-- PASSAGE FOR REVIEW follows --
The processor, sometimes called the CPU, is the realization of the logic and registers of Figure 1.2. This portion of the system fetches instructions, decodes these


2 A context switch saves the processor state and restores a previously saved processor state.



[p5] instructions, finds operands, performs the operation, and returns the result to memory. The complexity of the CPU is determined by (1) the complexity of the instruction set, and (2) the amount of hardware concurrency provided for performance enhancement.


As shown in Figure 1.2, a computer must have some method of moving input data and instructions into the memory system and moving results from the memory to the outside world. This movement is the responsibility of the I/O system. Input and output devices can have differing bandwidths and latency. For example, keyboards are low‑bandwidth devices whereas color display units have high bandwidth. In between we find such devices as disks, modems, and scanners.
-- PASSAGE FOR REVIEW concluded --
_PROBLEM STATEMENT_
Check each statement against the text on the processor and the I/O system. For each one, write yes if it agrees with the text or no if it does not, and quote the words that decide it.
1. A context switch saves the processor state.
2. Keyboards are high-bandwidth devices.
3. The I/O system is responsible for moving input data and instructions into the memory system.
-- RECORDED DATA follows --
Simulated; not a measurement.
{"formula": "YHSe", "space_group": "P-6m2", "property": "electric field gradients and quadrupole couplings", "method": {"name": "r²SCAN", "program": "dft", "known_error": "In our tests on 74 crystals, 83 quadrupole couplings of various elements lay typically 10% from the measured ones, and within 25% four times in five, though small ones can be far off."}, "notes": ["The gradients are for atoms at rest. Vzz is the tensor's principal value of largest size. A coupling is the size of eQVzz/h, for the isotope's tabulated quadrupole moment Q (Stone, IAEA, INDC(NDS)-0833, 2021).", "Our tests had no ²H.", "The remaining notes are on the crystal's structure and ground state.", "The gap in r²SCAN is typically 20 to 30% too narrow, by our tests."], "values": {"sites": {"Y": {"Vzz_1e21_V_per_m2": 3.16, "asymmetry": 0.0}, "H": {"Vzz_1e21_V_per_m2": -0.48, "asymmetry": 0.0, "Vzz_axis": "along c", "isotope": "2H", "quadrupole_coupling_size_MHz": 0.033, "highest_NQR_line_MHz": 0.025}, "Se": {"Vzz_1e21_V_per_m2": 4.75, "asymmetry": 0.0}}}, "structure": {"cell": {"a": 3.839, "c": 3.919}, "sites": [["Y", "1a", 0, 0, 0], ["H", "1c", "1/3", "2/3", 0], ["Se", "1f", "2/3", "1/3", 0.5]], "relaxed_in": "r²SCAN", "starting_structure": "a calculated one from the Materials Project"}, "ground_state": {"method": "r²SCAN", "program": "dft", "energy_above_hull_meV_per_atom": 0, "magnetic_order": "none"}, "notes_on_the_results": {"notes": ["The remaining notes are on the crystal's structure and ground state.", "An estimate puts this formula's other structure higher. It rests on a stored DFT result in the DFT code's r²SCAN+rVV10, shifted by a fit to the scale of the DFT code's r²SCAN. Only the shift depends on a structure that a learned potential relaxed."]}, "run_times": {"this_property": ["r²SCAN single point with electric field gradients (3 atoms, 10×10×10 k-mesh): 4 s on 4 vCPUs (AMD EPYC)."]}}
-- RECORDED DATA concluded --
_REPLY TO THE EXERCISE_
1. Yes: "A context switch saves the processor state"
2. No: "keyboards are low‑bandwidth devices"
3. Yes: "moving input data and instructions into the memory system and moving results from the memory to the outside world. This movement is the responsibility of the I/O system."